The last argument of all tests is tau. It corresponds to
the search area \([\tau,1-\tau]\) with
\(\tau \in (0,1)\), in which the test
statistics are calculated. Andrews (1993)
suggests using \(\tau_{1}=1-\tau_{2}=0.15\), which is the
default value for tau. Note that critical values of the
tests are also dependent on tau and just implemented for
the default value.
Executing the test we get the following result.
library(memochange)
CUSUMfixed(x,d=d_est,procedure="CUSUMfixedm_typeA",bandw=10)
#>           90%           95%           99% Teststatistic 
#>         1.499         1.615         1.805         1.931The output of all functions is a matrix consisting of the test statistic and critical values for the null hypothesis of a constant mean against the alternative of a change in mean at some unknown point in time. Here, the results suggest that a change in mean has occurred somewhere in the series since the test statistic exceeds the critical value at the one percent level.
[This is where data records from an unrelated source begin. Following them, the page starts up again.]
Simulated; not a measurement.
{"formula": "LiTlS", "space_group": "P4/nmm", "property": "point defect", "of": {"defect": "Li vacancy"}, "method": {"name": "HSE06 supercell at one k-point, with the atoms held where r²SCAN+rVV10 left them after a search in PBEsol, and corrected for its size", "program": "VASP 6.6.1, with our DFT code for the band gap and the permittivities, and pydefect 0.10.1 for the correction"}, "notes": ["Charges from +1 to −1 were calculated, in a supercell of 48 atoms whose images lie 11.1 Å apart. There, at one mean-value k-point, away from Γ, VASP relaxed seven defect structures with PBEsol, and then, with r²SCAN+rVV10, the best at each charge that the defect held. A relaxation stops, often at its first step in the second functional, once it is predicted to gain under 4 meV more in the first or 8 meV in the second, and that gain is counted. One that runs out of steps may have up to 50 meV left. The size correction (after Kumagai and Oba) uses a static permittivity of 12 to 83 by axis.", "A shallow level's depth isn't the hybrid's own, since the model takes its mass and permittivity from the study in r²SCAN.", "The remaining notes are on the crystal's structure and ground state.", "The gap in r²SCAN+rVV10 is typically 20 to 30% too narrow, by our tests.", "With spin–orbit coupling a gap in r²SCAN+rVV10 is usually too narrow, so it needn't be nearer the real one than the gap without."], "caution": "Some of these results are doubtful; see the notes after them.", "structure": {"origin_choice": 2, "cell": {"a": 3.919, "c": 8.35}, "sites": [["Li", "2a", 0.75, 0.25, 0], ["Tl", "2c", 0.25, 0.25, 0.3427], ["S", "2c", 0.25, 0.25, 0.8288]], "relaxed_in": "r²SCAN+rVV10", "starting_structure": "a calculated one, made by putting other elements into a structure from the Materials Project or the Crystallography Open Database and relaxing it with the learned potential PET-OMat"}, "values": {"host_band_gap_eV": 1.51, "stable_charges": [0, -1], "transition_levels": [{"charges": "0/-1", "above_valence_band_eV": 0.0, "below_conduction_band_eV": 1.51, "kind": "shallow acceptor"}]}, "ground_state": {"method": "r²SCAN+rVV10", "program": "our DFT code", "energy_above_hull_meV_per_atom": 34, "magnetic_order": "none"}, "notes_on_the_results": {"notes": ["VASP then ran HSE06 on two of the defect's structures and on the perfect cell, with the atoms held. Those are the states that were stable in r²SCAN or might become so, and the hybrid hasn't tested any other charge. The valence-band top is the perfect cell's highest level, moved by r²SCAN's step from its k-point to the true top, and the gap of 1.5 eV is HSE06's by our DFT code. These values leave out spin–orbit coupling, which narrows the ground state's gap by 0.15 eV.", "As the Fermi level rises through the gap, the defect's charge goes from 0 to −1. (0/−1) is shallow: no deeper state of its hole was found, and a hydrogen-like model with a calculated band mass of 0.81 free-electron masses binds it by under 0.01 eV. No positive state was found to be stable in the gap.", "Counting from the valence-band top, the study from r²SCAN+rVV10's energies, in the same gap, has (0/−1) shallow, under 0.01 eV from the valence-band top by a hydrogen-like model.", "At a charge of −1, its 4 nearest S (at first 2.43 Å away) move about 0.15 Å outwards, and its 4 nearest Li (at first 2.77 Å away) move about 0.15 Å inwards.", "In HSE06 some of the charge is in a band at a charge of 0, so that state is left out.", "These further numbers aren't settled. A state at a charge of 0 isn't counted, since some of the charge is in a band. If it is counted, then by HSE06's own states, at 0 and −1, (0/−1) lies 0.06 eV above the valence-band top. The energy of so spread a hole depends on the cell. At its one k-point, the perfect crystal's highest filled level lies 0.21 eV below the valence-band top, and the hole gains up to 0.13 eV by exchange with itself."], "on_the_method": {"known_error": "This sort of defect wasn't checked systematically, but donors' levels deeper than 0.1 eV were 0.3 eV from measured ones on average, and anion vacancies' 0.5 eV."}}, "run_times": {"this_property": ["Our DFT code, r²SCAN single point, 2 runs (6 atoms): 5 s (64 k-points) and 7 s (294 k-points) on 4 vCPUs (Intel Xeon).", "Our DFT code, r²SCAN single point with band energies, 4 runs (6 atoms): from 5 s (64 k-points, bands at 20 k-points) to 8 s (64 k-points, bands at 64 k-points) on 4 vCPUs (Intel Xeon), summing to 24 s.", "Our DFT code, HSE06 single point with band energies (6 atoms, 128 k-points, bands at 4 k-points): 35 s on 16 vCPUs (Intel Xeon).", "Our DFT code, r²SCAN DFPT Γ-point phonons, permittivity and Born charges with their ground state (6 atoms, 128 k-points, further k-points of its own for the field's response): 31 s on 16 vCPUs (Intel Xeon).", "Our DFT code, r²SCAN DFPT Γ-point phonons with their ground state (6 atoms, 432 k-points): 33 s on 16 vCPUs (Intel Xeon).", "pydefect, finite-size charge corrections, 7 runs: 1 to 2 s each on 4 vCPUs, summing to 11 s.", "Its runs, timed or not, include those on the perfect crystal, and the semilocal search for the defect's structures."]}}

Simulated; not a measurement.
{"formula": "La2RhPd", "space_group": "P2_1/m", "property": "optical response and colour of a metal", "method": {"name": "r²SCAN", "program": "dft", "known_error": "In our tests on 21 metals, its reflectance near 633 nm missed the measured one by 4 percentage points in the median, but by 19 to 28 in copper, TiN and AuAl₂, and in an earlier test by 38 in VN."}, "notes": ["The spectrum is that of independent particles, without local fields or spin–orbit coupling. The free electrons' damping isn't calculated, but taken as 0.1 eV. The transitions between bands are smeared by 0.1 eV, and their lifetimes, which would smooth peaks and dips, are left out.", "A reflectance is a flat surface's at normal incidence, and the colour is that of its mirror reflection in daylight. They and ε are means over polarisations. The film is free-standing and has that mean ε, and the sunlight is AM1.5G. The sphere is far smaller than the wavelength, and a value for a range is a mean over photon energy.", "r²SCAN misplaces the f levels of La, so the transitions from or to them are unreliable.", "The lowest plasmon is taken as the first energy at which ε₁ rises through zero with an ε₂ under 2, or under 5 if that zero is sharp. The strongest peak of energy loss can lie far higher. Over 8 eV ε₁ often grazes zero, so the plasmon can be many eV wide, and another zero could have counted. Its energy hasn't been tested against measurement."], "structure": {"cell": {"a": 6.057, "b": 4.309, "c": 8.018, "beta": 109.47}, "sites": [["La", "2e", 0.2262, 0.25, 0.4398], ["La", "2e", 0.2289, 0.25, 0.9236], ["Rh", "2e", 0.689, 0.25, 0.2928], ["Pd", "2e", 0.6723, 0.25, 0.7943]], "relaxed_in": "r²SCAN", "starting_structure": "a calculated one from the Open Quantum Materials Database"}, "values": {"unscreened_plasma_energy_of_free_electrons_eV": 4.3, "least_unscreened_plasma_energy_over_polarisations_eV": 3.91, "polarisation_of_plasmon_and_onset": "in the direction in which the crystal conducts best", "lowest_plasmon_eV": 10.5, "interband_onset_eV": null, "reflectance_percent": {"450 nm": 53, "550 nm": 54, "633 nm": 53, "650 nm": 52}, "permittivity_at_633_nm": {"ε1": 5.1, "ε2": 23}, "interband_ε2": {"0.5 eV": 20, "0.75 eV": 16, "1 eV": 21, "1.25 eV": 22, "1.5 eV": 20, "2 eV": 23, "3 eV": 14, "5 eV": 8.5}, "colour_CIELAB": {"L*": 78, "a*": -1, "b*": 1, "C*": 2}, "sunlight_absorbed_by_an_opaque_piece_percent": 46, "daylight_through_a_10_nm_film_percent": 21, "width_of_hyperbolic_range_eV": 0.0, "absorption_of_a_small_sphere_in_water_um2_per_um3": {"400 to 700 nm": 14, "700 to 1350 nm": 5.6}, "mean_interband_ε2_from_800_to_2500_nm": 20}, "ground_state": {"method": "r²SCAN", "program": "dft", "energy_above_hull_meV_per_atom": 5, "magnetic_order": "none"}, "notes_on_the_results": {"notes": ["The free electrons' plasma energy is 4.30 eV (4.6 along b, 4.3 at 7° from c and 3.9 nearly perpendicular to the bc plane). The plasmon is given for light polarised in the direction in which the crystal conducts best. That polarisation's ε₁ first rises through zero at 0.90 eV, but with an ε₂ of 28 that is too damped to count as a plasmon. The lowest zero that is sharp, or has little loss, is the plasmon at 10.50 eV.", "Up to 8 eV, the mean ε₂ of the transitions between bands has a local peak of 24 at 1.2 eV. For light polarised in the direction in which the crystal conducts best, the ε₂ of the transitions between bands is already over 1 at 0.3 eV, the lowest energy that is looked at, so no onset is given. A clear window, in which it stays under 1 just above the plasmon, is looked for only where the plasmon lies under 5 eV.", "At 633 nm, depending on the polarisation, the reflectance runs from 51 to 56%, a contrast of 4 points by the unrounded values.", "The absorption of a small sphere of it in water has no strong, clear peak between 0.5 and 5 eV, but rises to 63 μm² per μm³ by 5 eV. The sphere's plasmon needs ε₁ near −3.5 and a small ε₂.", "From 2.05 eV to 2.60 eV, ε₁ is negative for one polarisation and positive for another, and that is the widest of several such stretches. But to count as hyperbolic it has to be larger in size than ε₂ in both, and no such range is 0.05 eV wide. Within that stretch it comes nearest at 2.27 eV, where ε is −2.9 + 21i along b and 2.9 + 21i at 24° from c.", "The remaining notes are on the crystal's structure and ground state.", "The crystal lies 5 meV per atom above another structure of this formula, one built by analogy with a form of Hf₂RhPd, in space group C2/m."]}, "run_times": {"this_property": ["r²SCAN single point with independent-particle optics (8 atoms, 300 k-points, 124 empty bands): 60 min on 4 vCPUs (AMD EPYC)."]}}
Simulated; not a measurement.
{"formula": "Al4CO4", "space_group": "Cmc2_1", "property": "point defect", "of": {"defect": "B on C's site"}, "method": {"name": "r²SCAN supercell at one k-point, searched from several starting structures in PBEsol, corrected for its size, and set against HSE06's band edges", "program": "VASP 6.6.1, with our DFT code for the band edges and the permittivity, and pydefect 0.10.1 for the correction", "known_error": "Twenty-four acceptors' levels were 0.26 eV from measured ones on average, and mostly too deep; formation energies were 0.5 eV off for Schottky and Frenkel pairs, nearly all in halides, and a like calculation of neutral oxygen vacancies was 0.8 eV off."}, "notes": ["Charges from +3 to −1 were calculated, in a supercell of 72 atoms whose images lie 10.3 Å apart. There, at one mean-value k-point, away from Γ, VASP relaxed 16 defect structures with PBEsol, and then, with r²SCAN, the best at each charge that the defect held. A relaxation stops, often at its first step in the second functional, once it is predicted to gain under 4 meV more in the first or 8 meV in the second, and that gain is counted. One that runs out of steps may have up to 50 meV left. The size correction (after Kumagai and Oba) uses a static permittivity of 5.7 to 6.3 by axis.", "O₂ is taken as no richer than at 1000 K and 1 bar, and all else is at 0 K.", "Each charge's spin was chosen in PBEsol, at a k-point that splits degenerate levels, so a higher one may be the true one. Only the nearest neighbours are listed, so longer bonds may be left out. HSE06 often makes so wide a gap too narrow, by a few tenths of an eV or, in the widest, by over 2 eV, so levels may lie further from one edge or both than is given, and one just inside the true gap may be missed. The edges' error also passes into the formation energies of charged states, and of those with a shallow or localised carrier.", "The remaining notes are on the crystal's structure and ground state.", "The gap in r²SCAN is typically 20 to 30% too narrow, by our tests."], "caution": "Some of these results are doubtful; see the notes after them.", "values": {"host_band_gap_eV": 5.18, "stable_charges": [1, 0, -1], "further_charges_may_be_stable": true, "transition_levels": [{"charges": "+1/0", "above_valence_band_eV": 1.38, "below_conduction_band_eV": 3.8}, {"charges": "0/-1", "above_valence_band_eV": 2.83, "below_conduction_band_eV": 2.35}], "formation_energy_with_fermi_level_at_valence_band_top_eV": {"+1": 1.47, "0": 2.85, "-1": 5.68}, "formation_energy_with_fermi_level_in_mid_gap_eV": 2.85, "growth_for_these_energies": {"favours_the_defect": "most", "chemical_potentials_from_elements_at_0_K_eV": {"B": -0.14, "C": -0.28}, "in_equilibrium_with": ["solid Al₂O₃ from the Materials Project", "solid Al₃BC from our own calculations", "solid Al₃BC₃ from the Materials Project"]}, "unpaired_electrons": {"+1": 2, "0": 1, "-1": 0}, "capture_of_a_carrier": {"charge_before": -1, "captures": "hole", "zero_phonon_line_eV": 2.83, "relaxation_energy_eV": 0.94, "mean_phonon_energy_meV": 76, "huang_rhys_factor": 12.4, "classical_barrier_to_nonradiative_capture_eV": 0.95, "emission_peak_if_radiative_eV": 1.89, "emission_width_at_300_K_eV": 0.66}}, "structure": {"cell": {"a": 5.738, "b": 8.539, "c": 9.095}, "sites": [["Al", "4a", 0, 0.0619, 0], ["Al", "4a", 0, 0.3986, 0.0804], ["Al", "8b", 0.2288, 0.3359, 0.7904], ["C", "4a", 0, 0.1952, 0.1747], ["O", "4a", 0, 0.1952, 0.8448], ["O", "4a", 0, 0.4418, 0.7008], ["O", "8b", 0.2449, 0.0652, 0.4661]], "relaxed_in": "r²SCAN", "starting_structure": "a measured one from the Crystallography Open Database"}, "ground_state": {"method": "r²SCAN", "program": "our DFT code", "energy_above_hull_meV_per_atom": 0, "magnetic_order": "none"}, "notes_on_the_results": {"notes": ["Aligned by the mean electrostatic potential, HSE06's valence-band top lies 0.62 eV below r²SCAN's, and its conduction-band bottom 0.22 eV above r²SCAN's, whose gap is 4.35 eV with the supercell's settings. Unless it is said below, a deep level stays put while those edges move, so its depth changes by that edge's shift.", "At a charge of −1, it has 4 Al at 1.94 to 1.99 Å, where C had 4 Al at 1.90 to 1.96 Å. At a charge of 0, with one unpaired electron and 58% of the atoms' spin on one B, it has 4 Al at 1.99 to 2.06 Å, where C had 4 Al at 1.90 to 1.96 Å. At a charge of +1, with two unpaired electrons and 57% of the atoms' spin on one B, it has 4 Al at 2.06 to 2.12 Å, where C had 4 Al at 1.90 to 1.96 Å. At a charge of +2, with three unpaired electrons and 56% of the atoms' spin on one B, it has 4 Al at 2.13 to 2.26 Å, where C had 4 Al at 1.90 to 1.96 Å.", "At a charge of +3 it or the atoms near it can rearrange, but the best such structure that was found misses being stable by 0.48 eV where it comes nearest: it has 1 O at 1.39 Å and 2 Al at 2.03 to 2.08 Å, where C had 4 Al at 1.90 to 1.96 Å, and lies 0.3 Å off the site, and one O atom has moved 2.0 Å towards the defect's site.", "At a charge of −1 the defect can capture a hole from the valence-band top, which frees 2.83 eV. The atoms then move, by 2.0 amu^½ Å in mass-weighted distance, and give 0.94 eV to phonons, so the emission peaks at 1.89 eV. Of that relaxation, 0.32 eV is the correction for the cell's size, mostly for the ions' polarisation beyond it. The motion and its forces are only those within the cell. By the forces that set off that motion, the phonons' mean energy is 76 meV, and so the Huang–Rhys factor is 12. That makes the band 0.63 eV wide at half its height in the cold, and 0.66 eV at 300 K. The two states' parabolas cross 0.95 eV up, which is the classical barrier to capture without light. Any error in HSE06's gap passes into these energies. Stiff modes rule the phonons' mean energy, so the Huang–Rhys factor is a lower bound. The hole is taken from its band's edge, though by this method it first traps itself in this crystal, by 0.84 eV, which would lower the zero-phonon line by as much. In our tests in GaN, this method's emission peaks were 0.15 to 0.9 eV too low.", "At a charge of +2, but for the move of the valence-band top to HSE06's, holes are bound hardly more deeply than in the perfect crystal, if at all, and may lie on the host. So that charge isn't counted. Whether a charge more positive than +1 is stable isn't known, since that turns on an energy that this method can't give.", "These numbers aren't settled, and are only for information. With the Fermi level at the valence-band top, the formation energy came out at 1.95 eV at a charge of +3 and 1.46 eV at +2. Counted from the valence-band top, the runs put the level (+2/+1) at 0.01 eV."]}, "run_times": {"this_property": ["Our DFT code, r²SCAN single point (18 atoms, 48 k-points): 21 s on 4 vCPUs (Intel Xeon).", "Our DFT code, HSE06 single point with band energies (18 atoms, 32 k-points, bands at 2 k-points): 55 s on 16 vCPUs (Intel Xeon).", "Our DFT code, r²SCAN single point with band energies (18 atoms, 108 k-points, bands at 4 k-points): 9 s on 4 vCPUs (AMD EPYC).", "Our DFT code, r²SCAN DFPT Γ-point phonons, permittivity and Born charges with their ground state (18 atoms, 48 k-points, further k-points of its own for the field's response): 18 s on 16 vCPUs (AMD EPYC).", "pydefect, finite-size charge corrections, 18 runs: 2 to 4 s each on 4 vCPUs (AMD EPYC), summing to 49 s.", "Its runs, timed or not, include those on the perfect crystal, and any on an element, but not those behind its hull of competing phases."]}}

To correctly model and forecast the series, the exact location of the
break is important. This can be estimated by the
breakpoints function from the strucchange
package.
BP       <- strucchange::breakpoints(x~1)$breakpoints
BP_index <- zoo::index(nasdaq_xts[BP])
BP_index
#> [1] "2007-07-23"The function indicates that there is a break in persistence in July, 2007, which roughly corresponds to the start of the world financial crisis. The following plot shows the time series and the estimated means before and after the break
T_index  <- zoo::index(nasdaq_xts[T])
m1       <- mean(nasdaq_xts[1:BP])
m2       <- mean(nasdaq_xts[(BP+1):T])
zoo::plot.zoo(nasdaq_xts, xlab="", ylab="Log squared returns", main="Log squared returns of the NASDAQ")
graphics::segments(0,m1,BP_index,m1,col=2,lwd=2)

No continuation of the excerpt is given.